Commentary: Getting To The Root Of Student Debt At NJ Universities
"I ... believe two very important questions need to be asked whenever the subject of student debt is raised. First: 'What is causing our students to accumulate debt?' Second: 'What are our students getting for that debt?'" Joel S. Bloom, president of New Jersey Institute of Technology, writes for the Star-Ledger.
"In answer to the first question, it is no secret that our state’s long-term disinvestment in higher education has forced hefty tuition increases for more than a decade. This is true across New Jersey’s higher education landscape. I will use New Jersey Institute of Technology — mentioned in the 'Student Debt and the Class of 2012' report as a college whose students carry a large debt — as an example of the impact of this disinvestment.

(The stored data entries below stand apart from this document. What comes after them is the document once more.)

Formula	Space group	Theory	Remark	Result
3C-SiC(110)–CaSi interface	-	ML-DFT-r2SCAN	-	interface energy 1.97 J/m2
Sr₄As₂O(001) [I4/mmm] grown on Ge(110) [Fd3̄m]	-	ML-r2SCAN+rVV10 with HSE06 band edges	-	valence band offset (Sr₄As₂O relative to Ge) -1.02 eV
Ti₃AlC₂(0001) [P6₃/mmc] contact to SiS₂(110) [Ibam], coincidence cell 3	-	ML-r2SCAN+rVV10 with HSE06 band edges	this method failed a lab check	barrier height ΦBn 1.84 eV
Er₃YS₆	P2₁/m	ML-r2SCAN+rVV10	-	lattice contribution to the thermal conductivity at 300 K (directional average, single isotope per element, r2SCAN + BTE) 3.9 W m⁻¹ K⁻¹
Cd(0001) on ZnTiO₃(101̄4)	-	ML-r2SCAN+rVV10	this method failed a lab check	ideal work of separation 0.55 J/m2
TiCoPdGa	F4̄3m	ML-DFT-r2SCAN	-	plasma energy ħω_p 2.70 eV
amorphous ZrO₂ covered by crystalline AlAg	-	ML-DFT-r2SCAN	a learned potential made the glass	rigid work of separation 1.86 J/m2
a-S₀.₆₉As₀.₁₆Ge₀.₁₅	-	ML-r2SCAN+D3	a learned potential made the glass	predicted gap without tail states 2.37 eV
compound  functional  remark  predicted Eg (with band tails) [eV]
amorphous Y16.4Si13.8Ta7.1O48.3N14.4  ML-DFT-HSE06  a learned potential made the glass  4.07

Neural-network predictions for possibly hypothetical materials

## IrV3Te8 in No. 12, neutral iridium monovacancy (v_Ir), Ir-rich limit
ML-DFT (r2SCAN) results
energy of formation: 1.72 eV

## NaSiO(OH)3 in No. 198, neutral oxygen monovacancy (V_O), O-rich limit
ML-r2SCAN+U results
energy of formation: 4.34 eV

## Cr3ReC4 in Fmm2, neutral C vacancy, C-rich
ML-DFT (r2SCAN) results
energy of formation: 1.43 eV

## Y3GaC in Pm-3m, neutral C vacancy, C-rich
ML-DFT (r2SCAN) results
energy of formation: 1.40 eV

NJIT received a base state appropriation of $53 million during fiscal 2001, equating to more than $6,000 of support per student. In FY 2014, NJIT is slated to receive a base appropriation of $38 million, which equates to less than $3,800 per student. At the same time, we are educating a great many more students because of the increasing demand for a technically trained workforce. While we have achieved efficiencies, enhanced fundraising and seek alternative funding sources, some of the costs have to be shifted to students due to the decline in state support over multiple years.
An additional driver of student debt specific to NJIT is the type of education we provide. We are the state’s technological university, so many of our students study disciplines with very rigorous course loads that require more than the traditional four years to complete.
It is no secret that our state's long-term disinvestment in higher education has forced hefty tuition increases for more than a decade.
We also incur far greater costs for science and technology faculty, high-technology facilities and equipment.
Furthermore, NJIT proudly serves as a launching pad for many first-generation college students as well as students from lower-income families. Many of our students simply are not in position to fund their education without taking out loans.
In order to mitigate the financial challenges faced by our students, we have increased financial aid awarded to students (more than 80 percent of students with financial need receive substantial aid packages from the university), moderated tuition growth and implemented support programs that have improved graduation rates. So, we know the answer to question No. 1 and are taking steps to address the challenge.
The second question — What are our students getting for that debt? — is just as important to ask, and the answers will vary greatly by institution."